One thing that has been a big mystery to those anticipating the launch of this latest Zelda is exactly how hard it would be. This concern stemming from the oft-criticized Wind Waker difficulty and how many who played it have no idea what the "game over" screen even looks like. While I was disappointed to see that Nintendo chose not to give Twilight Princess selectable/unlockable difficultly levels, the game is definitely harder than both Wind Waker and Ocarina of Time. You will be tested. Not only is the game longer and more complex with almost 10 dungeons and at least 40 hours of play time for most, but the dungeons themselves can be quite the brain-teasers. Many enemies also hit harder and it is also a bit more difficult to find hearts, and to a greater extent fairies, to replenish your health. The only real problem is that dungeon bosses are far too easy. In fact, this is my biggest disappointment in the whole game. Bosses are consistently awesome looking and will make your jaw drop. Unfortunately, the also consistently lack challenge with the exception of a couple and, as much as I hate to say it, tend to be complete pushovers.

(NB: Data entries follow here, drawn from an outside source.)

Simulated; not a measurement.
{"formula": "Ac3ONSe2", "space_group": "C2/m", "property": "relaxed structure and formation energy", "method": {"name": "r²SCAN+rVV10", "program": "dft", "known_error": "On compounds with a large volume per atom in our tests, it missed measured formation enthalpies by 0.06 eV per atom and volumes by 1.7% on average."}, "notes": ["A learned potential took the relaxation's first steps, and DFT finished it. No distortion of lower symmetry was looked for, except any that an order of spins or orbitals brings, so the crystal may be unstable against one.", "The values with spin–orbit coupling rest on a further run, with no atom moved. All the others leave it out.", "The hull is built from a list of measured and predicted phases of these elements, in the same method. Most of those were relaxed by a learned potential and then loosely by DFT, which in a few left the potential's cell as it was.", "A label such as Ac1 counts that element's sites, in the structure's order.", "Our list of phases has no other structure of this formula, so none was compared.", "Actinium has no stable isotope, so this crystal is radioactive.", "The gap in r²SCAN+rVV10 is typically 20 to 30% too narrow, by our tests."], "structure": {"cell": {"a": 16.685, "b": 4.283, "c": 10.265, "beta": 92.09}, "sites": [["Ac", "4i", 0.0234, 0, 0.2804], ["Ac", "4i", 0.2113, 0, 0.6715], ["Ac", "4i", 0.386, 0, 0.0425], ["O", "4i", 0.4763, 0, 0.8481], ["N", "4i", 0.1106, 0, 0.8215], ["Se", "4i", 0.2012, 0, 0.1617], ["Se", "4i", 0.3859, 0, 0.4966]], "relaxed_in": "r²SCAN+rVV10", "before_relaxation": {"source": "a guess, made by putting other elements into another crystal's structure, and relaxing or resizing it with learned potentials", "space_group": "C2/m", "cell": {"a": 16.668, "b": 4.282, "c": 10.39, "beta": 95.05}, "sites": [["Ac", "4i", 0.0349, 0, 0.2739], ["Ac", "4i", 0.206, 0, 0.6718], ["Ac", "4i", 0.3882, 0, 0.0493], ["O", "4i", 0.4698, 0, 0.8533], ["N", "4i", 0.1038, 0, 0.8141], ["Se", "4i", 0.2057, 0, 0.1522], ["Se", "4i", 0.379, 0, 0.5134]]}}, "values": {"formation_energy_eV_per_atom": -2.533, "energy_above_hull_meV_per_atom": 19, "cohesive_energy_eV_per_atom": 6.04, "band_gap_eV": 1.94, "gap_is_direct": false, "least_direct_gap_eV": 2.14, "density_g_per_cm3": 7.87, "volume_Å3_per_atom": 26.18, "magnetic_order": "none", "formation_energy_with_spin_orbit_eV_per_atom": -2.528, "band_gap_with_spin_orbit_eV": 1.88, "least_direct_gap_with_spin_orbit_eV": 2.12, "dimensions_of_bonding": 3, "is_polar": false, "nearest_neighbours_Å": {"Ac–N": 2.32, "Ac–O": 2.52, "Ac–Se": 3.08}, "neighbours": {"Ac1": "1 N at 2.43 Å, 2 O at 2.52 Å and 5 Se (1 at 3.25, 2 at 3.44 and 2 at 3.89 Å)", "Ac2": "1 N at 2.32 Å and 5 Se (2 at 3.08, 2 at 3.16 and 1 at 3.48 Å) [AcNSe₅ octahedron, uneven bonds, angles 84 to 98°]", "Ac3": "2 O at 2.52 and 2.54 Å, 2 N at 2.56 Å and 3 Se (2 at 3.30 and 1 at 3.36 Å)", "O": "4 Ac (3 at 2.52 and 1 at 2.54 Å)", "N": "4 Ac (1 at 2.32, 1 at 2.43 and 2 at 2.56 Å)", "Se1": "6 Ac at 3.08 to 3.36 Å", "Se2": "7 Ac at 3.16 to 3.89 Å"}, "shortest_distances_of_other_pairs_Å": {"Ac–Ac": 3.92}, "lowest_mixture_of_other_formulas": [{"formula": "Ac4N2Se3", "space_group": "Pnma", "share_of_atoms": 0.643, "formation_energy_eV_per_atom": -2.077, "structure_is_by_analogy": true}, {"formula": "Ac2O2Se", "space_group": "I4/mmm", "share_of_atoms": 0.357, "formation_energy_eV_per_atom": -3.406, "structure_is_from": "our own calculations"}], "energy_above_that_mixture_meV_per_atom": 19}, "notes_on_the_results": {"notes": ["Through its 2 O, 1 N and 5 Se, Ac1 shares faces with 4 Ac, edges with 9 Ac, and corners with 7 Ac. Through its 1 N and 5 Se, Ac2 shares a face with 1 Ac, edges with 10 Ac, and corners with 8 Ac (Ac–Se–Ac 111 to 174°). Through its 2 O, 2 N and 3 Se, Ac3 shares edges with 12 Ac, and corners with 3 Ac.", "The formation energy is relative to fcc Ac, O₂ molecules, N₂ molecules and trigonal Se.", "No moments survive from a start with parallel spins.", "The band gap is indirect, from a point near k = (0.09, 0.4, 0.09) to the zone-boundary point k = (1, 0, 0). The least direct gap lies at the zone-boundary point k = (1, 0, 0). Here k is in the reciprocal axes of the conventional cell."]}, "run_times": {"relaxation_and_ground_state": ["The learned potential PET-MAD, first guess at the structure, which DFT may not use (14 atoms): 10 s on 4 vCPUs (AMD EPYC).", "r²SCAN+rVV10 single point, 2 runs (14 atoms): 34 s (108 k-points) and 38 s (36 k-points, spin-polarised) on 16 vCPUs (Intel Xeon).", "r²SCAN+rVV10 single point (14 atoms, 25 k-points): 58 s on 4 vCPUs (Intel Xeon).", "r²SCAN+rVV10 relaxation (14 atoms, 36 k-points, 15 steps): 87 s on 16 vCPUs (AMD EPYC).", "r²SCAN+rVV10 single point with band energies, 2 runs (14 atoms, 36 k-points): 20 s (bands at 20 k-points) and 41 s (bands at 64 k-points) on 16 vCPUs (Intel Xeon).", "r²SCAN+rVV10 single point with band energies (14 atoms, 36 k-points, bands at 15 k-points): 51 s on 4 vCPUs (Intel Xeon).", "r²SCAN+rVV10+SOC single point with band energies (14 atoms, 25 k-points, bands at 12 k-points): 1.8 min on 16 vCPUs (Intel Xeon).", "Together these used 95 vCPU-minutes."]}}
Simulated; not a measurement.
{"formula": "CrNi9Zn2", "space_group": "P4/mmm", "property": "optical response and colour of a metal", "method": {"name": "r²SCAN", "program": "dft", "known_error": "In our tests on 21 metals, its reflectance near 633 nm missed the measured one by 4 percentage points in the median, but by 19 to 28 in copper, TiN and AuAl₂, and in an earlier test by 38 in VN."}, "notes": ["The spectrum is that of independent particles, without local fields or spin–orbit coupling. The free electrons' damping isn't calculated, but taken as 0.1 eV. The transitions between bands are smeared by 0.1 eV, and their lifetimes, which would smooth peaks and dips, are left out.", "A reflectance is a flat surface's at normal incidence, and the colour is that of its mirror reflection in daylight. They and ε are means over polarisations. The film is free-standing and has that mean ε, and the sunlight is AM1.5G. The sphere is far smaller than the wavelength, and a value for a range is a mean over photon energy.", "These are the figures of the magnetic order that is given, and can change much with that order. The plasma energy and colour can be far off if the moments are false.", "The lowest plasmon is taken as the first energy at which ε₁ rises through zero with an ε₂ under 2, or under 5 if that zero is sharp. The strongest peak of energy loss can lie far higher. Over 8 eV ε₁ often grazes zero, so the plasmon can be many eV wide, and another zero could have counted. Its energy hasn't been tested against measurement.", "The remaining notes are on the crystal's structure and ground state.", "r²SCAN puts the magnetic metals Cr, Fe and Co too low in energy beside many of their compounds, so one that has been made can seem unstable, most of all where that element is among its competing phases.", "r²SCAN can give a metal moments that are too large, or that the real one lacks, and can choose the wrong order."], "values": {"unscreened_plasma_energy_of_free_electrons_eV": 3.48, "least_unscreened_plasma_energy_over_polarisations_eV": 2.59, "polarisation_of_plasmon_and_onset": "across c", "lowest_plasmon_eV": 11.33, "interband_onset_eV": null, "reflectance_percent": {"450 nm": 62, "550 nm": 70, "633 nm": 73, "650 nm": 73}, "permittivity_at_633_nm": {"ε1": -18, "ε2": 27}, "interband_ε2": {"0.5 eV": 88, "0.75 eV": 81, "1 eV": 68, "1.25 eV": 56, "1.5 eV": 50, "2 eV": 25, "3 eV": 12, "5 eV": 5.7}, "plasmonic_quality_−ε1/ε2_at_633_nm": 0.69, "colour_CIELAB": {"L*": 87, "a*": 0, "b*": 6, "C*": 6}, "sunlight_absorbed_by_an_opaque_piece_percent": 30, "daylight_through_a_10_nm_film_percent": 18, "width_of_hyperbolic_range_eV": 0.0, "absorption_of_a_small_sphere_in_water_um2_per_um3": {"400 to 700 nm": 13, "700 to 1350 nm": 2.7}, "mean_interband_ε2_from_800_to_2500_nm": 68}, "structure": {"cell": {"a": 3.523, "c": 10.604}, "sites": [["Cr", "1a", 0, 0, 0], ["Ni", "1c", 0.5, 0.5, 0], ["Ni", "2e", 0, 0.5, 0.5], ["Ni", "2h", 0.5, 0.5, 0.3327], ["Ni", "4i", 0, 0.5, 0.1648], ["Zn", "2g", 0, 0, 0.3341]], "relaxed_in": "r²SCAN", "starting_structure": "a calculated one from the Alexandria database"}, "ground_state": {"method": "r²SCAN", "program": "dft", "energy_above_hull_meV_per_atom": 6, "magnetic_order": "ferrimagnetic"}, "notes_on_the_results": {"notes": ["The free electrons' plasma energy is 3.48 eV (3.9 across c and 2.6 along c). The plasmon is given for light polarised across c, where the crystal conducts best. With the transitions between bands, the lowest plasmon lies at 11.33 eV, where that polarisation's ε₁ rises through zero and ε₂, with the free electrons' part, is 1.8.", "For light polarised across c, the ε₂ of the transitions between bands is already over 1 at 0.3 eV, the lowest energy that is looked at, so no onset is given. A clear window, in which it stays under 1 just above the plasmon, is looked for only where the plasmon lies under 5 eV.", "The absorption of a small sphere of it in water has no strong, clear peak between 0.5 and 5 eV, but rises to 81 μm² per μm³ by 5 eV. The sphere's plasmon needs ε₁ near −3.5 and a small ε₂.", "From 0.3 eV, the lowest energy that is looked at, to 1.20 eV, ε₁ is negative for one polarisation and positive for another. But to count as hyperbolic it has to be larger in size than ε₂ in both, and no such range is 0.05 eV wide. Within that stretch it comes nearest at 0.44 eV, where ε is −29 + 111i across c and 23 + 94i along c."]}, "run_times": {"this_property": ["r²SCAN single point with independent-particle optics (12 atoms, 726 k-points, 363-point k-mesh for the optics, 197 bands, k·p interpolation between the k-points, spin-polarised): 3.4 min on 16 vCPUs (Intel Xeon)."]}}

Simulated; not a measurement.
{"formula": "Na2CoTiF8", "space_group": "Cmmm", "property": "effective masses", "method": {"name": "r²SCAN+U without spin–orbit coupling or phonons, as the bare bands' conductivity masses, averaged over each edge's carriers at 300 K", "program": "The DFT code and BoltzTraP2 26.3.1"}, "notes": ["A carrier's mass is the harmonic mean over directions.", "The distance to the next band is the least at one k-point, among the states within 0.1 eV of the edge.", "The masses are averaged over magnetic domains.", "The moments are held in their order, which a real crystal may have lost at 300 K. Another order, even of nearly the same energy, can halve or double a heavy mass.", "Values are capped at 50 mₑ. A heavier mass is only rough, and the interpolation's noise can make it far too light.", "These masses can depend strongly on the U, and with the same U two codes differed by a quarter in one of our tests. Real carriers in such a crystal may hop as small polarons, which are left out.", "The remaining notes are on the crystal's structure and ground state.", "In our tests on five chlorides and bromides, the gap in r²SCAN with a U was up to 1.5 eV too narrow. We have tested no fluoride, whose gap may be several eV too narrow.", "r²SCAN+U can choose the wrong magnetic order, or give one to a crystal that really has none."], "caution": "Some of these results are doubtful; see the notes after them.", "values": {"electron_mass_mₑ": "over 50", "electron_masses_by_direction_mₑ": {"along c": "over 50", "along b": "over 50", "along a": "over 50"}, "electron_density_of_states_mass_mₑ": 35, "effective_density_of_conduction_states_at_300_K_per_cm3": 5.2e+21, "distance_to_the_next_conduction_band_of_its_spin_eV": 0.04, "hole_mass_mₑ": "over 50", "hole_masses_by_direction_mₑ": {"along a": "over 50", "along b": "over 50", "along c": "over 50"}, "hole_density_of_states_mass_mₑ": 33, "effective_density_of_valence_states_at_300_K_per_cm3": 4.7e+21, "distance_to_the_next_valence_band_of_its_spin_eV": 0.71}, "structure": {"cell": {"a": 6.835, "b": 7.15, "c": 6.445}, "sites": [["Na", "4k", 0, 0, 0.2433], ["Co", "2b", 0.5, 0, 0], ["Ti", "2c", 0.5, 0, 0.5], ["F", "4g", 0.2243, 0, 0], ["F", "4h", 0.2281, 0, 0.5], ["F", "8n", 0, 0.3227, 0.2822]], "relaxed_in": "r²SCAN+U (U = 2.3 eV on Co and 1.4 eV on Ti)", "starting_structure": "a calculated one from the Alexandria database"}, "ground_state": {"method": "r²SCAN+U", "program": "dft", "energy_above_hull_meV_per_atom": 61, "magnetic_order": "antiferromagnetic", "kind_of_order_is_decided_in_this_method": false}, "notes_on_the_results": {"notes": ["Electrons: 500 mₑ along c, 990 along b and 1400 along a, with a harmonic mean of 800. Their density-of-states mass, with all bands and valleys, is 35.0 mₑ. At the edge's own wavevector, the next band of its spin lies 0.06 eV higher. Among the states within 0.1 eV of the edge, that vertical distance falls to about 0.04 eV.", "Holes: 860 mₑ along a, 900 along b and 6000 along c, with a harmonic mean of 1200. Their density-of-states mass, with all bands and valleys, is 32.9 mₑ. At the edge's own wavevector, the next band of its spin lies 0.76 eV lower. Among the states within 0.1 eV of the edge, that vertical distance falls to about 0.71 eV.", "The magnetic cell is twice as large as the crystal's primitive cell. That folds the bands, so the next band can be the same one, brought from another wavevector.", "The remaining notes are on the crystal's structure and ground state.", "The magnetic order is undecided, since the lowest states are too close to rank with confidence."], "on_the_method": {"known_error": "We have no test on magnets or on bands as narrow as its electrons' and holes', whose masses depend strongly on the functional and the U, and whose real carriers often hop as small polarons."}}, "run_times": {"this_property": ["r²SCAN+U single point with band energies, 5 runs (24 atoms, 128 k-points, spin-polarised): from 23 s (bands at 1 k-point) to 2.1 min (bands at 320 k-points) on 16 vCPUs (Intel Xeon), summing to 5.2 min.", "BoltzTraP2, band interpolation and Boltzmann transport (24 atoms, 14 bands, 54 irreducible k-points): 7 s on 4 vCPUs (AMD EPYC).", "Together these used 84 vCPU-minutes."]}}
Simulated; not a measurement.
{"formula": "CsRb2TlBr4", "space_group": "P2/m", "property": "relaxed structure and formation energy", "method": {"name": "r²SCAN+rVV10", "program": "our DFT code"}, "notes": ["A learned potential took the relaxation's first steps, and DFT finished it. No distortion of lower symmetry was looked for, except any that an order of spins or orbitals brings, so the crystal may be unstable against one.", "The values with spin–orbit coupling rest on a further run, with no atom moved. All the others leave it out. In our tests on six compounds, our DFT code and VASP differed by 0.01 eV per atom on average in the coupling's effect on the formation energy.", "The hull is built from a list of measured and predicted phases of these elements, in the same method. Most of those were relaxed by a learned potential and then loosely by DFT, which in a few left the potential's cell as it was.", "Without spin–orbit coupling, which lowers free atoms of Tl, Pb, Bi and Po, the cohesive energy is too high.", "A label such as Rb1 counts that element's sites, in the structure's order.", "The formation energy is relative to bcc Cs, bcc Rb, hcp Tl and solid Br₂.", "Our list of phases has no other structure of this formula, so none was compared.", "Without spin–orbit coupling, the gap in r²SCAN+rVV10 of a halide of Tl or Pb is typically about 10% too narrow.", "With spin–orbit coupling a gap in r²SCAN+rVV10 is usually too narrow, so it needn't be nearer the real one than the gap without."], "values": {"formation_energy_eV_per_atom": -1.715, "energy_above_hull_meV_per_atom": 31, "cohesive_energy_eV_per_atom": 3.05, "band_gap_eV": 4.14, "gap_is_direct": false, "least_direct_gap_eV": 4.18, "density_g_per_cm3": 4.22, "volume_Å3_per_atom": 40.72, "magnetic_order": "none", "formation_energy_with_spin_orbit_eV_per_atom": -1.691, "band_gap_with_spin_orbit_eV": 3.85, "least_direct_gap_with_spin_orbit_eV": 3.89, "dimensions_of_bonding": 3, "is_polar": false, "nearest_neighbours_Å": {"Rb–Br": 3.37, "Tl–Br": 3.39, "Cs–Br": 3.51}, "neighbours": {"Cs": "6 Br (2 at 3.51 and 4 at 3.52 Å) [CsBr₆ octahedron]", "Rb1": "6 Br (4 at 3.48 and 2 at 3.49 Å) [RbBr₆ octahedron]", "Rb2": "6 Br at 3.37 Å [RbBr₆ octahedron]", "Tl": "6 Br (2 at 3.39 and 4 at 3.41 Å) [TlBr₆ octahedron]", "Br1": "3 Rb (1 at 3.37 and 2 at 3.48 Å), 2 Tl at 3.41 Å and 1 Cs at 3.51 Å", "Br2": "3 Rb (2 at 3.37 and 1 at 3.49 Å), 1 Tl at 3.39 Å and 2 Cs at 3.52 Å"}, "lowest_mixture_of_other_formulas": [{"formula": "RbBr", "space_group": "Pm-3m", "share_of_atoms": 0.5, "formation_energy_eV_per_atom": -1.985, "structure_is_from": "the Materials Project"}, {"formula": "CsBr", "space_group": "Pm-3m", "share_of_atoms": 0.25, "formation_energy_eV_per_atom": -2.06, "structure_is_from": "the Materials Project"}, {"formula": "TlBr", "space_group": "Pm-3m", "share_of_atoms": 0.25, "formation_energy_eV_per_atom": -0.954, "structure_is_from": "the Materials Project"}], "energy_above_that_mixture_meV_per_atom": 31}, "structure": {"cell": {"a": 8.413, "b": 4.859, "c": 8.446, "beta": 109.34}, "sites": [["Cs", "1a", 0, 0, 0], ["Rb", "1f", 0, 0.5, 0.5], ["Rb", "1g", 0.5, 0, 0.5], ["Tl", "1e", 0.5, 0.5, 0], ["Br", "2m", 0.2608, 0, 0.7501], ["Br", "2n", 0.2647, 0.5, 0.2578]], "relaxed_in": "r²SCAN+rVV10", "before_relaxation": {"source": "a calculated one from the Alexandria database", "space_group": "P2/m", "cell": {"a": 8.623, "b": 4.98, "c": 8.624, "beta": 109.39}, "sites": [["Cs", "1a", 0, 0, 0], ["Rb", "1f", 0, 0.5, 0.5], ["Rb", "1g", 0.5, 0, 0.5], ["Tl", "1e", 0.5, 0.5, 0], ["Br", "2m", 0.2601, 0, 0.7508], ["Br", "2n", 0.2629, 0.5, 0.2565]]}}, "notes_on_the_results": {"notes": ["Through its 6 Br, Tl shares edges with 2 Tl. That count leaves out Cs and Rb.", "The RbBr in the mixture lies 3 meV per atom below its usual form, which is in space group Fm-3m (COD 9009737).", "No moments survive from a start with parallel spins.", "The band gap is indirect, from the zone-boundary point k = (0, 0, 0.5) to the zone-boundary point k = (0.5, 0, 0). The least direct gap lies at the zone-boundary point k = (0.5, 0, 0). Here k is in the reciprocal axes of the conventional cell."], "on_the_method": {"known_error": "On compounds with a large volume per atom in our tests, it missed measured formation enthalpies by 0.06 eV per atom and volumes by 1.7% on average. Its competing phases and elements may have used any of our builds. Put on one zero, their energies agreed within 0.13 meV per atom in nine of ten, but about one magnetic run in fifty ended in another state."}}, "run_times": {"relaxation_and_ground_state": ["The learned potential PET-MAD, first guess at the structure, which DFT may not use (8 atoms): 11 s on 4 vCPUs (AMD EPYC).", "Our DFT code, r²SCAN+rVV10 single point, 2 runs (8 atoms): 12 s (16 k-points) and 17 s (32 k-points, spin-polarised) on 4 vCPUs (Intel Xeon).", "Our DFT code, r²SCAN+rVV10 relaxation, 2 runs (8 atoms): 8 s (32 k-points, 5 steps) and 10 s (120 k-points, 2 steps) on 16 vCPUs (AMD EPYC).", "Our DFT code, r²SCAN+rVV10 single point with band energies, 2 runs (8 atoms, 32 k-points): 5 s (bands at 70 k-points) and 23 s (bands at 53 k-points) on 16 vCPUs.", "Our DFT code, r²SCAN+rVV10 single point with band energies (8 atoms, 32 k-points, bands at 25 k-points): 15 s on 4 vCPUs (Intel Xeon).", "Our DFT code, r²SCAN+rVV10+SOC single point with band energies, 2 runs (8 atoms, 16 k-points): 11 s (bands at 12 k-points) and 12 s (with a search for the band edges over many further k-points) on 16 vCPUs (Intel Xeon).", "Together these used 22 vCPU-minutes."]}}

So now the time comes to ask: Does Twilight Princess trump Ocarina of Time, a game many consider to be the best video game ever? In this writer's opinion: absolutely. As a game, Twilight Princess is deeper, longer, better looking, and the combat controls, especially for aiming, blow the legendary title away. So does this make it one of the best games ever? Only time will tell. Ocarina of Time was great not only because it was one of the crowning moments of the N64 and topped anything else out at the time, but also because it was a visionary game that helped shape the action-adventure genre. But for the time being, The Legend of Zelda: Twilight Princess should be near to or at the top of nearly every gamer's Christmas list this year. Actually, with the exception of stores being sold out, I don't know how anyone could still not be experiencing this awesome title as well as one of the best launch games ever.